I had practiced it before, but this time it was for real. Well, as real as a college mock trial tournament can get. I objected, pointed, and did squat thrusts during 10 minute breaks. During the trial, I paused for a few seconds of silence and methodically tied up the loose ends of my closing monologue. My mock trial team sat quietly for a couple of minutes until the judges offered some feedback and tabulated the scores. Unfortunately, we lost in a landslide and would not be moving on to the final round of competition. Before our team departed from Ithaca, however, we still had to sit through closing ceremonies, where team and individual awards would be distributed. We arrived to the function with our head between our tales, but when they read the award for best mock trial attorney, my name was called. I was shocked and utterly ecstatic. I was even surprised that it wasn't a run of the mill paper award I had won, but actually a wooden plaque with some official looking carvings. It wasn't an Academy award or Nobel Prize, but for someone who had practiced relentlessly for months, it sure felt like it.

 Another example of my achievements was authoring the books The Secrets to College Admissions and The Unauthorized Guide to College Success. I wanted to raise money to finance my legal education and I believed marketing the books through the internet would do the trick. After a few weeks of research and planning I constructed a web site geared toward selling my products.  I included my e-mail address to make potential customers feel more at ease purchasing from a company they were newly acquainted with. Once search engine spiders accessed my web page, the e-mails rolled in. Questions ranged from the generic "can you help me get into the college of my dreams," to the peculiar "will I be able to bring my dog to classes with me- he doesn't bite." I never anticipated the range of questions that could possibly blossom from a student's mind. For every question I received, I answered it to the best of my ability. The second month the company was "live" on the internet, my co-workers spent most of their time processing orders and shipping books. I was spending most of my time answering student inquiries. When the spring rolled around the e-mails kept coming in like usual, but once in a while we would receive one that said, "Mr. Ortiz, I was accepted at my first choice school, thanks for your help." Besides my surprise at being called "Mr. Ortiz," it was equally unexpected that my time and effort actually helped students achieve their goals. 

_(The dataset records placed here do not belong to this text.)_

Computed values

1. trigonal ordered In<sub>0.5</sub>Ga<sub>0.5</sub>S<sub>0.125</sub>Se<sub>0.875</sub> [P3m1], at 2 gigapascals: PBE+D3(BJ) theoretical E<sub>gap</sub> 0.49 eV
2. trigonal Sc<sub>5</sub>AlN<sub>6</sub> [P31m]: r2SCAN theoretical E<sub>gap</sub> 1.11 eV
3. trigonal CdHgZnS<sub>3</sub> [P3m1]: HSE06 theoretical E<sub>gap</sub> 1.61 eV
4. WTiS<sub>3</sub>Se, atomically thin sheet: PBEsol theoretical E<sub>gap</sub> 0.00 eV
5. hexagonal LaIn<sub>2</sub>Bi<sub>2</sub>As [P-6m2], at 1 gigapascals: TPSS theoretical E<sub>gap</sub> 0.00 eV
6. rhombohedral ordered Zr<sub>0.8</sub>Ti<sub>0.2</sub>O<sub>2</sub> [R-3m]: B3LYP+D3(BJ)-ATM theoretical E<sub>gap</sub> 3.93 eV [observed: Zr0.8Ti0.2O2 (alloy, tetragonal, P42/nmc): band gap 3.68 eV (film, photocurrent spectroscopy)]
7. hexagonal silicon diphosphate [P6<sub>3</sub>/m]: HSE06@PBE theoretical E<sub>gap</sub> 8.13 eV
8. rhombohedral ordered NiSi<sub>0.25</sub>Ge<sub>0.75</sub> [R3]: r2SCAN theoretical E<sub>gap</sub> 0.00 eV
9. trigonal GeBiSb<sub>3</sub>Te<sub>7</sub> [P3m1], (0001) in-plane biaxial strain of +1.5%: PBE0@PBE (remark: doubtful: the step to a band edge, which was taken from another method's bands, may not hold here) theoretical E<sub>gap</sub> 0.71 eV
10. monoclinic Hf<sub>4</sub>Cr<sub>3</sub>N<sub>7</sub> [C2/m]: HSE03 theoretical E<sub>gap</sub> 0.00 eV
11. tetragonal TaSe<sub>4</sub> [P4/mcc]: TPSS theoretical E<sub>gap</sub> 0.00 eV
12. trigonal BeZnS<sub>2</sub> [P3m1], (0001) in-plane biaxial strain of -3%: PBEsol theoretical E<sub>gap</sub> 2.67 eV
13. trigonal KCdLuH<sub>6</sub> [P3m1]: PBE+D4 theoretical E<sub>gap</sub> 0.82 eV
14. GeBiSbS4 [I-4m2], at 2 GPa: PBEsol theoretical E<sub>gap</sub> 0.00 eV
15. Ag2Ga2SeSTe2, free-standing 2D crystal, on the lattice of In2Ga2SeSTe2: PBEsol+D3(BJ) (remark: doubtful: the gap is so narrow that the bands may be crossed or inverted) theoretical E<sub>gap</sub> 0.07 eV
16. tetragonal ordered HgS<sub>0.5</sub>Se<sub>0.5</sub> [P-4m2], cell parameters taken from Cd<sub>2</sub>SSe: HSEsol theoretical E<sub>gap</sub> 0.00 eV
17. Mo2NbReS8 [Imm2], +1.5% biaxial strain in the (010) plane: LDA theoretical E<sub>gap</sub> 0.46 eV
18. orthorhombic ordered Ga<sub>0.75</sub>Al<sub>0.25</sub>P<sub>0.75</sub>Sb<sub>0.25</sub> [Pmm2]: HSEsol theoretical E<sub>gap</sub> 1.42 eV
19. ZrHfSe4 [P-3m1]: PBE theoretical E<sub>gap</sub> 0.16 eV
20. monoclinic ordered Si<sub>2.5</sub>Ge<sub>0.5</sub>P<sub>4</sub> [Pm], (010) in-plane biaxial strain of +3%, no out-of-plane cell relaxation: r2SCAN theoretical E<sub>gap</sub> 0.00 eV
21. pyrite-type ruthenium diselenide: HSE06 theoretical E<sub>gap</sub> 1.11 eV [observed: optical gap 1.0 eV (298 K)]
22. In2NSb [P-4m2]: r2SCAN theoretical E<sub>gap</sub> 0.00 eV
23. Fe2CoNi [P4/mmm], +1% biaxial strain in the (001) plane: PW91 theoretical E<sub>gap</sub> 0.00 eV
24. hexagonal Nb<sub>2</sub>CPb [P6<sub>3</sub>/mmc]: LAK theoretical E<sub>gap</sub> 0.00 eV
25. rhombohedral barium metatitanate, uniaxial strain ∥ [0001]: -1.6%: PBE theoretical E<sub>gap</sub> 2.50 eV [observed: BaTiO3 (P4mm): band gap 3.3 eV (n-type)]
26. SbGaP2 [P3m1], at 6 GPa: LDA theoretical E<sub>gap</sub> 0.00 eV
27. trigonal ordered Cd<sub>0.5</sub>Zn<sub>0.5</sub>S [P3m1]: HSE06 theoretical E<sub>gap</sub> 2.44 eV
28. trigonal InGa<sub>2</sub>Al<sub>3</sub>N<sub>6</sub> [P3m1], (10-10) in-plane biaxial strain of -1.6%: PBE0 theoretical E<sub>gap</sub> 3.20 eV
29. tetragonal ordered W<sub>0.5</sub>Mo<sub>0.5</sub>O<sub>3</sub> [P4/mmm]: r2SCAN theoretical E<sub>gap</sub> 0.20 eV
30. rhombohedral ordered Mg<sub>0.5</sub>Cd<sub>0.5</sub>Si<sub>0.5</sub>Ge<sub>0.5</sub>O<sub>3</sub> [R3]: PBE0@PBE theoretical E<sub>gap</sub> 5.27 eV
31. tetragonal WPt [P4/mmm]: PBE theoretical E<sub>gap</sub> 0.00 eV
32. monoclinic Mg<sub>2</sub>C<sub>2</sub>O<sub>3</sub>Te<sub>3</sub> [C2]: r2SCAN theoretical E<sub>gap</sub> 1.50 eV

 Once my first internet company was basically running itself, I accepted a full time position at what was to be a home-improvement super store, Worlhomecenter.com. My job title was director of business development and marketing. Being one of only two employees, however, I knew my position would entail more than what my job description had enumerated. The office was actually a barren warehouse chock full of fruit flies and dust mites. The web site's current status was equally dismal as it looked like a rocket ship was taking off from Cape Canaveral. Starting from ground zero I decided to redo the entire front page to give it less of a Nasa like feel. I implemented a marketing campaign that saw steady signs of customer growth. I also became head of the newly conceived customer service department, where I was fielding questions about faucet dynamics, garbage disposal intricacies, and many other plumbing frequently asked questions. Basically, I was dabbling in every aspect of the company. Four months after I had first set foot at Worldhomecenter.com, the company was chugging along well beyond what everyone, including myself, had expected.